= TASK DIRECTIONS =
Using the text on proximity searches below, please answer these short questions, marking your answers (a), (b) and (c).
(a) How does a proximity search differ from a phrase search?
(b) Which two operators are not supported in Intella?
(c) From which version does Intella support phrases within proximity searches?

= STUDY TEXT =
================================
Proximity searches - A better understanding

What is a Proximity Search?

A Proximity search is a search syntax crafted to find items based on words that are within a specified maximum distance from each other in the item’s text. For example, to find all items with the words `desktop` and `application` within 10 words of each other, you would use the following syntax:

  • "desktop application"~10
Proximity searches differ from phrase searches in that the order of the search terms does not matter. Both of the following passages will be respondent to the proximity search above:

  • "You must turn on your desktop computer before you can open an application."
  • "I have copied the shortcut for the application onto the desktop."

Here is an example of a proximity search being used in Intella.


To illustrate how proximity search syntax works, consider the example of searching for "vound connect intella"~3
This search would match the following text strings:
  • "vound intella connect" (with 0 words in between)
  • "vound extra words here connect intella" (with 3 words in between)
  • "vound some words connect separated intella" (with 3 words in between)
  • "intella vound connect" (with 0 words in between)
However, it would not match the text strings:
  • "vound too many extra words here connect intella" (with 5 words in between)
  • "vound some words connect further separated intella" (with 4 words in between)
This example demonstrates how proximity search syntax can be used to find items based on words that are within a specified maximum distance from each other in the item's text, regardless of the order in which they appear.

Using the Correct Proximity Search Syntax

When provided with customer-created search syntax, we often find it to be complex, lengthy, and prone to errors. Below, we discuss three examples of incorrect syntax and demonstrate how to improve them.

Example 1

Incorrect syntax:
  • (Baxter Jason) ~20 (article) OR (paper) OR (presentation) OR (public) OR (report)
Issues:
  1. Search terms are not encased in double quotes
  2. The number of words to be within (~20) is not at the end of the proximity search syntax
Improved syntax:
  • "(Baxter OR Jason) (article OR paper OR presentation OR public OR report)"~20
Here, we group the keywords by placing them in parentheses, separating the terms with the OR operator, and ensuring all terms are encased in double quotes followed by the number of words that the terms must be within.


Example 2

Incorrect syntax:
  • "national OR fire OR service"~30 (truck) OR (department)
Issue:
  1. Double quotes do not encase all search terms
Improved syntax:
  • "(national OR fire OR service) (truck OR department)"~30
Again, we use parentheses to group the search terms and ensure all terms are encased in double quotes.


Example 3

Incorrect syntax:
  • reading w2 glasses
Issue:
  1. The 'w' (within) and 'n' (near) operators are not supported in Intella
Valid syntax for Intella should follow the format shown in the previous examples.

Using Phrases within Proximity Searches

Starting from version 2.5.0, Intella supports the use of phrases within proximity searches. Phrases can be used by placing single quotes ' around the phrase. Here are two examples:

Example 1

Search for evidence of suspected stolen documents, finding the phrase 'chemical formula' within 50 words of either 'copied' OR 'attached':
  • "'chemical formula' (copied OR attached)"~50


Example 2

Search for a fraudulent invoice, looking for the names of two firms:
  • "'abc engineering' 'bobs construction'"~20


Limitations and Workarounds

Constructing complex proximity searches with 40+ words or extensive use of wildcards is not recommended, as it can lead to poor performance and troubleshooting difficulties. To manage complex searches more efficiently, consider breaking down the search string or using keyword lists.
================================
= AVAILABLE DATA =
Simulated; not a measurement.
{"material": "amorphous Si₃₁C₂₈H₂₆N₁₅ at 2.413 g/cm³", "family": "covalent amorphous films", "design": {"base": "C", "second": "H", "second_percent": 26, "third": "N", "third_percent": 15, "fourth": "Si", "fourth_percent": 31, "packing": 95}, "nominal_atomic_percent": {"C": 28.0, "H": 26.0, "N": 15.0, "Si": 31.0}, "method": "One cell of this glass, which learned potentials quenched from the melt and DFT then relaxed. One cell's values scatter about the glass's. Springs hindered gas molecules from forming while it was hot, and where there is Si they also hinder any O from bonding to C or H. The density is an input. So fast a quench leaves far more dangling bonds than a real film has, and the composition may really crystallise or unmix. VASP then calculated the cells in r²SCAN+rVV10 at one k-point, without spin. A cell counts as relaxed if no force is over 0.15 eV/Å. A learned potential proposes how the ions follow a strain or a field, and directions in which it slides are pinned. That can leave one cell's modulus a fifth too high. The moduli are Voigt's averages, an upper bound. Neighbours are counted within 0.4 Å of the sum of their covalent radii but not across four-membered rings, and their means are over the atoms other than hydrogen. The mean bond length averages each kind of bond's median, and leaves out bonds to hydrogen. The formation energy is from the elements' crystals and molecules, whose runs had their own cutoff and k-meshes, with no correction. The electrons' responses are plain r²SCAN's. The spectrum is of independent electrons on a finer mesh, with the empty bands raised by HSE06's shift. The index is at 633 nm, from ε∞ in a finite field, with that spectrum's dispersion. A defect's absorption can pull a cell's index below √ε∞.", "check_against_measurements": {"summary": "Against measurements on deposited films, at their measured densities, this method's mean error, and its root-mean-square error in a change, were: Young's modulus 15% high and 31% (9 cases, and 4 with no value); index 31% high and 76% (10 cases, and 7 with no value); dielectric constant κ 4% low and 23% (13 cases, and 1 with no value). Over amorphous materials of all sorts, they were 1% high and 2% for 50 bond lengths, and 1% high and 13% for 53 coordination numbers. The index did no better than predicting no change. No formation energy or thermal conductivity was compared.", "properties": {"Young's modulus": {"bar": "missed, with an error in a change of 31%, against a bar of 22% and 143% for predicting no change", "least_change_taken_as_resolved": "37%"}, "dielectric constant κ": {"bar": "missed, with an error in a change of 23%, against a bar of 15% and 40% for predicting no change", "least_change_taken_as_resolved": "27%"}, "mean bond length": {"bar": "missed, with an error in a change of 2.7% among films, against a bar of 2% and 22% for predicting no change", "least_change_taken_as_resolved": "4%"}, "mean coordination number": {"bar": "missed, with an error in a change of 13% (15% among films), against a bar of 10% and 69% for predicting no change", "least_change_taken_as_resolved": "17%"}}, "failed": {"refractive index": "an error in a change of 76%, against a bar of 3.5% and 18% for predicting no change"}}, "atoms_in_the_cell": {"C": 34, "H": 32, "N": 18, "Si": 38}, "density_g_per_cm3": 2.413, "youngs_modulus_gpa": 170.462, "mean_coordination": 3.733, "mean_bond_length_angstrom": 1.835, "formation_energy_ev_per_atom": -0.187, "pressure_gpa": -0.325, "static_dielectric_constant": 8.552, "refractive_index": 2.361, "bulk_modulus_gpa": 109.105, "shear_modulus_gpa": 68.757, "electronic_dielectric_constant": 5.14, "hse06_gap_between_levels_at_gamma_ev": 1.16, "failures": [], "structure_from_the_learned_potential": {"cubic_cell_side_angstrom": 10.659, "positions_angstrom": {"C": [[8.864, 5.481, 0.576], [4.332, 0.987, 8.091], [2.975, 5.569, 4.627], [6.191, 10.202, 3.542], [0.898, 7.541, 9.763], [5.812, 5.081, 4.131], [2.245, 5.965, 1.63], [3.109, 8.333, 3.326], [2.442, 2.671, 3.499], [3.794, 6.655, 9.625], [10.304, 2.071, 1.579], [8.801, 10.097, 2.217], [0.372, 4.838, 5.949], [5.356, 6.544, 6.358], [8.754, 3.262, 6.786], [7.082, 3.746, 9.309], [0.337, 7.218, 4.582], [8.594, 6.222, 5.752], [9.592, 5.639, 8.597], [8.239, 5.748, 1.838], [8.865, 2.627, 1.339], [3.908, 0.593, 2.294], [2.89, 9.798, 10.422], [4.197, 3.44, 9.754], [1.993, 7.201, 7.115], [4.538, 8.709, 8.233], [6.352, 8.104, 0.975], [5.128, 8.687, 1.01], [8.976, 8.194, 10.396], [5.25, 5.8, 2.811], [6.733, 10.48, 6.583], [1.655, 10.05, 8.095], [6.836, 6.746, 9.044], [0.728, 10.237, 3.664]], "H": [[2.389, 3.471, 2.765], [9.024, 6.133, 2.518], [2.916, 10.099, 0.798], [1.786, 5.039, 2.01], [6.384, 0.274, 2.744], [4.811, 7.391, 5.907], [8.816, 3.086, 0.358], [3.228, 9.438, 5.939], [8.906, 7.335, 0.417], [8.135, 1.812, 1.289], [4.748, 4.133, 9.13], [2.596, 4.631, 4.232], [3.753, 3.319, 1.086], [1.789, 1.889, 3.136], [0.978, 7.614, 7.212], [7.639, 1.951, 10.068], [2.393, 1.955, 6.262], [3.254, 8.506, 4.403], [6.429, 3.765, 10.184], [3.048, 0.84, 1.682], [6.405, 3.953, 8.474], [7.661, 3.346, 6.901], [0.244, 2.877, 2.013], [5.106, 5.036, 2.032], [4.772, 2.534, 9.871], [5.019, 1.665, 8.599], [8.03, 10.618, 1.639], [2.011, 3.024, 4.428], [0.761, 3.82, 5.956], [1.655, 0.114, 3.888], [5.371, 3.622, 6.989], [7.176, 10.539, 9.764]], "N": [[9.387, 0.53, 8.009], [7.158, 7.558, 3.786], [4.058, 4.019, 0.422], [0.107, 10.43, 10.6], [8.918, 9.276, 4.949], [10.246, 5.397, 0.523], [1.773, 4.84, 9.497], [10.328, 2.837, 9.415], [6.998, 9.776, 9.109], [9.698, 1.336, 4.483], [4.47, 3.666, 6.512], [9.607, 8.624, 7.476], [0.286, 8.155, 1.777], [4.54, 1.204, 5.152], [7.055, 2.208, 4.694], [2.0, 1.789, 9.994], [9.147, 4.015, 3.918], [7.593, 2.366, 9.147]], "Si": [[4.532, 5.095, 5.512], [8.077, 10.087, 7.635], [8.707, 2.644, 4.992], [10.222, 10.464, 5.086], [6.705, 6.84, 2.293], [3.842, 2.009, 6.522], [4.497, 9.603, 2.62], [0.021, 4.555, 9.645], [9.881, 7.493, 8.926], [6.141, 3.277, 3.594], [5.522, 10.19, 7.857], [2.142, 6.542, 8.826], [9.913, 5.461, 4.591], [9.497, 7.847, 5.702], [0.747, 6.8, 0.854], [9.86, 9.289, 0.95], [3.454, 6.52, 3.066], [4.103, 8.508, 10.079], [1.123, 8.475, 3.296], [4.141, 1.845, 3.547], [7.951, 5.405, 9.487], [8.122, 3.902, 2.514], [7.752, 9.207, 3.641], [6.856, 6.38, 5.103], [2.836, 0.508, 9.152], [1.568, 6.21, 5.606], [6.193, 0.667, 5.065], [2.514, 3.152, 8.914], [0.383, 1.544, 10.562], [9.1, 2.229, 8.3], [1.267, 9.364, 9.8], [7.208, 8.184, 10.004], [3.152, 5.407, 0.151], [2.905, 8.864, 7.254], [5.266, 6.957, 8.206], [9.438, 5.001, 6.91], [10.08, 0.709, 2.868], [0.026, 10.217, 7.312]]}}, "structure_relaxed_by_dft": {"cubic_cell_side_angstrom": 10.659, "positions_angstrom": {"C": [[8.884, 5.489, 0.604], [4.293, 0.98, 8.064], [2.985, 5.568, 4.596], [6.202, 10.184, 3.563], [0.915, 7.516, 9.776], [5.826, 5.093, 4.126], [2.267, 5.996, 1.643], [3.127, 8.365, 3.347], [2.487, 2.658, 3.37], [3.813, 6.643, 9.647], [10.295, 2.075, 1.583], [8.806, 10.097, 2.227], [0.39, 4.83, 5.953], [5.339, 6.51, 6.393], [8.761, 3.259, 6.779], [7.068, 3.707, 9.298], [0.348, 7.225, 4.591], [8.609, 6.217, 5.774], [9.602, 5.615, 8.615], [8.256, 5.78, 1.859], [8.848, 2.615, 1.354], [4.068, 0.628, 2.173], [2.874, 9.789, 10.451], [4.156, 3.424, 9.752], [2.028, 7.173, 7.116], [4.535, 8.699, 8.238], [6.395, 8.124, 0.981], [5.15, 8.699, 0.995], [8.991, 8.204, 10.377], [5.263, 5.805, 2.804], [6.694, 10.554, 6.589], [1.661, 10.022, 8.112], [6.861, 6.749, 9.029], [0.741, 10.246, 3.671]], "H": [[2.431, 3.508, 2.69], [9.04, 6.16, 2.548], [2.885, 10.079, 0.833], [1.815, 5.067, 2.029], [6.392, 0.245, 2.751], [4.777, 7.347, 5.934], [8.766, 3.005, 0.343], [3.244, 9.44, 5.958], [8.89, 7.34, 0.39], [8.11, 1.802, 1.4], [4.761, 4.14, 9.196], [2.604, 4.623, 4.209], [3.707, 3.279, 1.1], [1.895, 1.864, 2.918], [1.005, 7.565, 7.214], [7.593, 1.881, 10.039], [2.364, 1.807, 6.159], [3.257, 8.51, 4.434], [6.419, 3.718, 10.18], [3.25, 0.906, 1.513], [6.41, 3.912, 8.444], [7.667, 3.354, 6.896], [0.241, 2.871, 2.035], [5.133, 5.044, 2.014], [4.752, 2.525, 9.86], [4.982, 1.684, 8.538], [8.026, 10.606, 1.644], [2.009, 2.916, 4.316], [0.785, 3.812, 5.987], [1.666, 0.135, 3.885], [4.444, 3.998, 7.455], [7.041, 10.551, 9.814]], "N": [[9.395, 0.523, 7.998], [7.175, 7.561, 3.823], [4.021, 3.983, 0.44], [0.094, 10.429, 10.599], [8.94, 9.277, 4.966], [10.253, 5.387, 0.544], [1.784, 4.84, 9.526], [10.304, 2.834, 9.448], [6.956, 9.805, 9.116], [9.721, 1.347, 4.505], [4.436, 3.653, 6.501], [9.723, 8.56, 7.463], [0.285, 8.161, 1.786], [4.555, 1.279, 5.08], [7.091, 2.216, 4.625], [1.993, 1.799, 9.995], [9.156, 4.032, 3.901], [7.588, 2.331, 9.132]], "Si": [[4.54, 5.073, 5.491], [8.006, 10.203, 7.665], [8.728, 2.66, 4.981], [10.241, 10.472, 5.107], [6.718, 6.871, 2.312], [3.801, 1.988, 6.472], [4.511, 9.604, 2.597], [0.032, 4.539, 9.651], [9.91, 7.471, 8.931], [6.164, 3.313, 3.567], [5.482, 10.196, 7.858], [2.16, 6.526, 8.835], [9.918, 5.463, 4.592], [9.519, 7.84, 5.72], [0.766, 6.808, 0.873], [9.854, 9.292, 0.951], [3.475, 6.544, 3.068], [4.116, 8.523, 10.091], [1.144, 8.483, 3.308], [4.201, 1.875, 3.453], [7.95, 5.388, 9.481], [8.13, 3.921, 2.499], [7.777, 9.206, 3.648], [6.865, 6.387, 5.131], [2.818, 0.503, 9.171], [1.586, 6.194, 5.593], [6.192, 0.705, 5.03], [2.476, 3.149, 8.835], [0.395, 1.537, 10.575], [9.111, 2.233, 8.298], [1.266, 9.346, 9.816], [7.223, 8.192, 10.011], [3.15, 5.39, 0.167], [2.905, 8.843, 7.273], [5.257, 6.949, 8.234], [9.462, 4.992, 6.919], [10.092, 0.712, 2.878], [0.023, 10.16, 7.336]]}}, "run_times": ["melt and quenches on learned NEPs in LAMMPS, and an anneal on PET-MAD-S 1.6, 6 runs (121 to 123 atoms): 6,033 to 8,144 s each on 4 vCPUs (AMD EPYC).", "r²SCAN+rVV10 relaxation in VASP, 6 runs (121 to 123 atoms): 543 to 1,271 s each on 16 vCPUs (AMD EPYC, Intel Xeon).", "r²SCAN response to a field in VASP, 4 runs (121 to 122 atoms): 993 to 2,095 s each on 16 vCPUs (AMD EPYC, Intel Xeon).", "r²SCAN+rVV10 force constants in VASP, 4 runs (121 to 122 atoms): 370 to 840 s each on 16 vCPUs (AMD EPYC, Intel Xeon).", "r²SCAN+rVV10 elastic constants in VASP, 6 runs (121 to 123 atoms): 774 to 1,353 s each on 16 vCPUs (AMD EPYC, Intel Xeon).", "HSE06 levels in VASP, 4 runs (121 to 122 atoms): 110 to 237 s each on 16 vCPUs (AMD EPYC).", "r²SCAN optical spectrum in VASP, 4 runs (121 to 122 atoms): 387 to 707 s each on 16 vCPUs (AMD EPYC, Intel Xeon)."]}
================================
= WORKED SOLUTION =
(a) In a proximity search, the order of the search terms does not matter.
(b) The 'w' (within) and 'n' (near) operators.
(c) Version 2.5.0.